As I follow up on the readings, and the readings within readings about Tribes and Classes in America, I will pass on particularly interesting quotes.

“You don’t understand the class structure of American society,” said Smetana, “or you would not ask such a question. In the United States, the working class are Democrats. The middle class are Republicans. The upper class are Communists.” Whitaker Chambers, Witness (1952)

3 comments:

Sam L. said...

I was going to say I agreed, but as I see it, the Democrat PARTY are Communists, and the workers are the pee-ons.

Assistant Village Idiot said...

How do you interpret the change over 70 years since he wrote it?

Grim said...

That's complex, since both the class structure and the position of the parties ideologically has changed. The working class has diverged into a part that is entirely supported by government largesse since the Great Society (and thus no longer 'working'); another part that is largely so, but works very hard indeed, struggling at 2-3 jobs in addition to still being poor enough for government payments; and a smaller class of skilled labor that may do very well.
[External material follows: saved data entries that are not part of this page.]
Computed values

Calculations on CrOBr (Pmmn) with r2SCAN+U+rVV10 yield a calculated density of 4.71 g cm⁻³ and a signed distance to the hull of all other phases (positive above) of 59 meV/atom.
Calculations on ZrCr2Al20 (Fd-3m) with r²SCAN yield a cell volume per atom of 15.7 Å3/atom.
With r2SCAN+rVV10, against HSE06's band edges, we obtain for Cu on Bi's site in orthorhombic Bi2Se3 (Pnma) a donor level below the CBM of 0.89 eV, an acceptor transition level relative to the valence band maximum of 0.64 eV, a deepest defect transition level, from the nearer of the VBM and CBM of 0.65 eV, a defect-related photoluminescence (PL) peak energy of 0.47 eV and a classical carrier capture barrier ΔE_b of 0.30 eV.
Calculations on ZrTi2O (Cmmm) with r²SCAN yield a total magnetic moment per atom of 0.00 Bohr magnetons per atom.
Calculations on ScSbS3 (R3m) with HSE06 yield a calculated minimum direct band gap of 1.73 eV.
With r²SCAN, we obtain for the (001) PaSnSb surface (I4/mmm) (remark: on (001), next to Pa and Sb) a dissociation barrier of adsorbed H2 (r2SCAN) of 1.05 eV, a dissociative adsorption barrier of gas-phase H2 (r2SCAN) of 0.896 eV, a H2 dissociated-state energy with the fragments next to each other (r2SCAN meta-GGA) of 0.60 eV and an E_TS for H2 dissociation in r2SCAN of 0.90 eV.
Calculations on NdCu4Ag (F-43m) with r2SCAN+rVV10 (remark: 4f levels left out) yield a calculated band-gap energy of 0.00 eV.
Calculations on Ca7Ir16NbO48 (C2/m) with r²SCAN yield a cell volume per atom of 12.5 Å3/atom.
With HSE06, we obtain for FePO4 (Cmcm) a calculated band-gap energy of 3.45 eV.
Calculations on Ti2WSi2 (P4/mbm) with r²SCAN yield a total magnetic moment per atom of 0.00 Bohr magnetons per atom.
Calculations on TaBSe (R-3m) with r2SCAN+D4 yield an E_f of -0.89 eV per atom.
With r²SCAN, we obtain for Nb2C (Fd-3m) a total magnetic moment per atom of 0.00 Bohr magnetons per atom.
Calculations on the (001) AgV4O10 surface (Cm) with r²SCAN yield a surface energy σ of 0.22 J/m2.
With r2SCAN+rVV10, we obtain for Ca3Bi2Se6 (R-3m) an E_f of -1.46 eV per atom.
Calculations on TaSi (P4/nmm) with r²SCAN yield an E_f of -0.32 eV per atom.
Calculations on NbMoB (Cmcm) with PBEsol yield a calculated density of 8.76 g cm⁻³, a signed distance to the hull of all other phases (positive above) of 41 meV/atom and a DOS at the Fermi level of 0.39 per eV per atom.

The upper part of that branch now owns its own businesses, and is plausibly 'middle class' if anyone is.

The middle class bifurcated into the part that joined the New Class, became government, corporate, or academic administrators; those are semi-secure, but slowly seeing their positions erode. That 'slowly' may become 'suddenly,' like bankruptcy. The other part of the bifurcation are corporate middle managers, many of whom were downsized out of the workforce or into working class jobs.
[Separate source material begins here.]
{"compound": "tetragonal IrFe₂Mn", "space_group": "P4/mmm", "method": "DFT (r2SCAN)", "log moment slope with log volume": 0.80, "hydrostatic bulk modulus [GPa]": 182}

Meanwhile, the Democrats of JFK-era are gone, gone away. Some joined the Republicans in the Reagan era; more did in the Newt Gingrich era. Those who remain Democrats are either corporate-aligned New Class people of the Bill Clinton stripe, or radical left of the Bernie Sanders stripe.
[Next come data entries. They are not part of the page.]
First-principles data

PET-MAD-S 1.6+D3(BJ) (machine-learned potential) run on Al2SeS in P-6m2, neutral Se-on-S antisite, 32-atom cell, from the pure elements finished: formation enthalpy = 0.49 eV
PBE+D3 run on GeSiN2O in Cm, No. 8, (010) facet, 9.0 Å thick film finished: calculated lowest direct bandgap = 1.913 eV
DFT (PBEsol) run on K4NaCl5 in I4/m, neutral K vacancy, 30-atom cell finished: net magnetic moment of the simulation cell (spin only) = 0.987 μB, largest local spin magnetic moment μ_spin = 0.074 μB
DFT (PBEsol) run on rock salt lead telluride, neutral Li interstitial (Li(i)), supercell size: 32 atoms, chemical potential limit: Pb-rich finished: formation enthalpy = -0.29 eV
PET-OMAD-S (machine-learned potential) run on TaW2 in Fmmm, No. 69 finished: E_form = -0.04 eV atom⁻¹
DFT-LDA run on zinc zirconate (ZnZrO3) in R3c, No. 161, (11-20) facet, 5.3 Å thick film (remark: doubtful: it includes the strain energy of another functional's geometry) finished: surface energy = 1.67 J m⁻²
DFT (PBEsol) run on Ga2AlP2As in P3m1, No. 156, neutral interstitial Ga (Ga(i)), supercell size: 24 atoms finished: max. displacement of host atoms = 0.184 Å
DFT (PBEsol) run on CdMgSSe in P3m1, No. 156, (11-20) facet, 6.3 Å thick film finished: IP = 6.15 eV
PBE+D3(BJ) run on ScSbTe3 in P2/m, No. 10, two-dimensional structure, 3L finished: average nearest-neighbour interatomic distance = 2.912 Å, thickness between the outermost atoms = 27.37 Å, average layer-to-layer distance = 10.07 Å
r2SCAN meta-GGA run on HfTiO4 in C2/m, (001) surface, 21.6 Å film finished: EA = 3.44 eV
EAM (force field) run on CoPtAuCu in Pmm2, No. 25, (110) facet, 4.4 Å thick film finished: surface energy = 1.77 J m⁻²
DFT (PBE) run on AlGaPSb in Pm, No. 6 finished: cell parameter a = 7.173 Å, b-axis lattice constant = 4.147 Å, cell parameter along the c axis = 7.206 Å, volumetric mass density = 4.094 g/cm^3, average nearest-neighbour interatomic distance = 2.466 Å, lattice angle β of the conventional cell = 109.3 °
revPBE run on 1T-chromium ditelluride, two-dimensional structure, 4L finished: DOS within ~0.2 eV of E_F = 0.524 states/eV per atom, near-E_F spin polarization = 48.88 %, largest local spin magnetic moment μ_spin = 2.730 μB
MACE-MPA-0+D3(BJ) (machine-learned potential) run on Rb2Sn2O3 in R-3m, No. 166 finished: E_form = -1.61 eV atom⁻¹
DFT (PBE) run on SnGeSi in P3m1, No. 156 (remark: doubtful) finished: DOS within ~0.2 eV of E_F = 0.031 states/eV per atom
DFT (PBE) run on TaN in P-62m, (10-10) surface, 12.1 Å film finished: WF = 4.39 eV; vs experimental value: TaN (phase not stated): work function = 4.3 eV (film, approximate, gate metal)
DFT-LDA run on NiAl in R-3m, neutral C interstitial, 32-atom cell, Ni-rich (remark: doubtful: it includes the strain energy of another functional's geometry) finished: formation enthalpy = 1.17 eV
DFT-LDA run on GeSi3 in Cmcm, neutral Si vacancy (next to 1 Ge and 3 Si), 32-atom cell, Si-rich (remark: doubtful: it includes the strain energy of another functional's geometry) finished: formation enthalpy = 3.29 eV
DFT (PBE) run on Sc2AlN3 in Immm, No. 71 finished: volume = 10.6 Å³/atom
r2SCAN meta-GGA run on defect chalcopyrite cadmium indium selenide (remark: doubtful: it includes the strain energy of another functional's geometry) finished: E_form = -0.73 eV atom⁻¹
DFT (PBEsol) run on CdHgZn2S4 in Cm, No. 8, (010) facet, 9.9 Å thick film finished: surface energy = 0.31 J m⁻²
PET-MAD-S 1.6+D3(BJ) (machine-learned potential) run on wurtzite mercury selenide in P63mc, No. 186, (11-20) facet, 6.6 Å thick film finished: surface energy = 0.32 J m⁻²
DFT (PBEsol) run on chalcopyrite AgGaS2 in I-42d, (110) surface, 6.1 Å film finished: IP = 6.03 eV
DFT (PBEsol) run on ZnGeN2 in P3m1, (11-20) surface, 9.6 Å film (remark: doubtful: it includes the strain energy of another functional's geometry) finished: surface energy = 1.20 J m⁻²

The Republicans maintained some stability, until recently, stability sort of being their brand. But their basic appeal to the middle class has been undermined by the destruction of part of the middle class, and the shift of the other part into Democrat-aligned New Class members. So they tried appealing to the corporate upper class, and joining in Clintonian triangulation to undercut workers in the interest of the Chamber of Commerce, and stalled out there.

Now there's a populist movement among the upper levels of the old working class, especially the small business owners and skilled workers; but beginning to encompass the middle part that is struggling so hard and whose lot could be improved most by better working wages. It also encompasses the small rump of the middle class that managed to hang on, and who still believes in America in the old ways that the middle class used to do. These are nominally Republicans, and certainly have no other home, but they're completely opposed to the interests and the principles of the old Republicans.

So you have a divided Democratic Party appealing to the very bottom and very top; and a divided Republican party appealing to the lower-middle and middle. Yet the divisions within the parties are stark and mutually hostile; the Communists in the Democratic Party really aren't friendly to the corporations to whom the Lords of the Democratic Party align; and to whom the Lords of the Republican Party also align; but against whom the populists are also firmly set.

Plausibly you could see another major shift: the two establishment parties merge into a single pro-corporate, pro-China, pro-immigration, pro-globalization party. The Communists and the populists get together to wage war on the establishment. ("Fine, single payer and UBI, but first we have to seize the corporate means of production, close the border, and ensure rifles to every free American.") The establishment side might bring in those UN Blue Helmet troops after all, because they'd be waging war against the interests of the mass of their citizens, but in the interests of international powers including major corporations and foreign governments.